Task prompt
Please copy out the entries below exactly, beginning with the line that contains "Q: What does PBE0 give for BaK2S2 (P-3m1)?" and ending with the line that contains "Task: estimate the PBE+U", and include nothing outside that span.

Given data
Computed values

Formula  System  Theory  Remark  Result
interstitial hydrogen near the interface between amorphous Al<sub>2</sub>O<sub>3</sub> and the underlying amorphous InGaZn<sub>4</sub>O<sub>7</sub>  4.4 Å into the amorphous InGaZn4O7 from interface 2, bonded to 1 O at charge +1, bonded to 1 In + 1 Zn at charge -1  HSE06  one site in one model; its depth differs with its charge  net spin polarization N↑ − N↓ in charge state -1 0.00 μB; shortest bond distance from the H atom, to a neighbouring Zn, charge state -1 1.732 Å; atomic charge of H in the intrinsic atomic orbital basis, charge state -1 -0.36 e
==
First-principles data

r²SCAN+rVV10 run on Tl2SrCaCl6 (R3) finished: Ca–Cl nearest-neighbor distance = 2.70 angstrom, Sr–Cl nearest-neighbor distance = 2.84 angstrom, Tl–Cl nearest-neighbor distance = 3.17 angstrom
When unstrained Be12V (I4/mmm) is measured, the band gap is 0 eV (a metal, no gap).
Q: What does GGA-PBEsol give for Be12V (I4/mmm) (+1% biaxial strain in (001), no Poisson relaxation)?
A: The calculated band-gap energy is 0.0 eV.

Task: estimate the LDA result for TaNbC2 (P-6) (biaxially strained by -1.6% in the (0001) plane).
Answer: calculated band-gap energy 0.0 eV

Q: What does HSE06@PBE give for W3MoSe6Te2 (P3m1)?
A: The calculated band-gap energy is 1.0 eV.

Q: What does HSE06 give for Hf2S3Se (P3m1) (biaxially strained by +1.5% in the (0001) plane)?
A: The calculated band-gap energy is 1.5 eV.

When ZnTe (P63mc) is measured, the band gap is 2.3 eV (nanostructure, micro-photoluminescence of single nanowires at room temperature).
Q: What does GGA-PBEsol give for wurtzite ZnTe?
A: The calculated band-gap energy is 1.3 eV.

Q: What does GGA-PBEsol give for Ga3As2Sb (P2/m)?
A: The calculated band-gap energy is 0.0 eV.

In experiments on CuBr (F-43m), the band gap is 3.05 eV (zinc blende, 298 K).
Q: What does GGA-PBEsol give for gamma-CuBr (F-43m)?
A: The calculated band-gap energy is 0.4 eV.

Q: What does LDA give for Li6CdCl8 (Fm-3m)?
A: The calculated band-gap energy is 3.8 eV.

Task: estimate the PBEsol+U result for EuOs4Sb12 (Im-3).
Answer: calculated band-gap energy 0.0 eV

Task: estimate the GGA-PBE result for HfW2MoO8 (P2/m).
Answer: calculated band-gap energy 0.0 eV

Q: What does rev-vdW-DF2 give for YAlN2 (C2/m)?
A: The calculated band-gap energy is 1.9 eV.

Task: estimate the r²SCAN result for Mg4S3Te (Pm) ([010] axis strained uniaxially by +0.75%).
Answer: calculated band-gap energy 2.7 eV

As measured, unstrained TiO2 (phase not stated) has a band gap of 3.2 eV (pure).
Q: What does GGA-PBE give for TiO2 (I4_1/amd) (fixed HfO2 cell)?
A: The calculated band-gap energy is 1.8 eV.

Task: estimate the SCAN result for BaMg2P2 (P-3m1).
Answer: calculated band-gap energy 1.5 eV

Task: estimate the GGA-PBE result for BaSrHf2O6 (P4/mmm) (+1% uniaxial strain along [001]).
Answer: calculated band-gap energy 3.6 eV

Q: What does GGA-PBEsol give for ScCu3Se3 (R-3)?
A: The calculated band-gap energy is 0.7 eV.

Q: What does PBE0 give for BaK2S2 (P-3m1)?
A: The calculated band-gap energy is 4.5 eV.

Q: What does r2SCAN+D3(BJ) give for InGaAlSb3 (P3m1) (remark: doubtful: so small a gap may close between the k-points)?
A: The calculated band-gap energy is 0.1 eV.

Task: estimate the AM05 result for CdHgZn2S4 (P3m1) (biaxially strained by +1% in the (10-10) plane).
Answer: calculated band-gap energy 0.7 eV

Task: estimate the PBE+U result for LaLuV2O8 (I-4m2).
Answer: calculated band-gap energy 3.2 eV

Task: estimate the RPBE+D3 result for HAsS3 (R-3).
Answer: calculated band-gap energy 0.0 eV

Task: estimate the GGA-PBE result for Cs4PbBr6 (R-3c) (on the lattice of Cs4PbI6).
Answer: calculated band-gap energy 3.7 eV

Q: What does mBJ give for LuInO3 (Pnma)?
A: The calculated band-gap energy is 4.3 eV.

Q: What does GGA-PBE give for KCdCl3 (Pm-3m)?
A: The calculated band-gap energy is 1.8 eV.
--
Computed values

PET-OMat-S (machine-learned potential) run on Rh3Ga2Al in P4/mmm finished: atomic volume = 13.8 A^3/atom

Solution to the exercise
Q: What does PBE0 give for BaK2S2 (P-3m1)?
A: The calculated band-gap energy is 4.5 eV.

Q: What does r2SCAN+D3(BJ) give for InGaAlSb3 (P3m1) (remark: doubtful: so small a gap may close between the k-points)?
A: The calculated band-gap energy is 0.1 eV.

Task: estimate the AM05 result for CdHgZn2S4 (P3m1) (biaxially strained by +1% in the (10-10) plane).
Answer: calculated band-gap energy 0.7 eV

Task: estimate the PBE+U result for LaLuV2O8 (I-4m2).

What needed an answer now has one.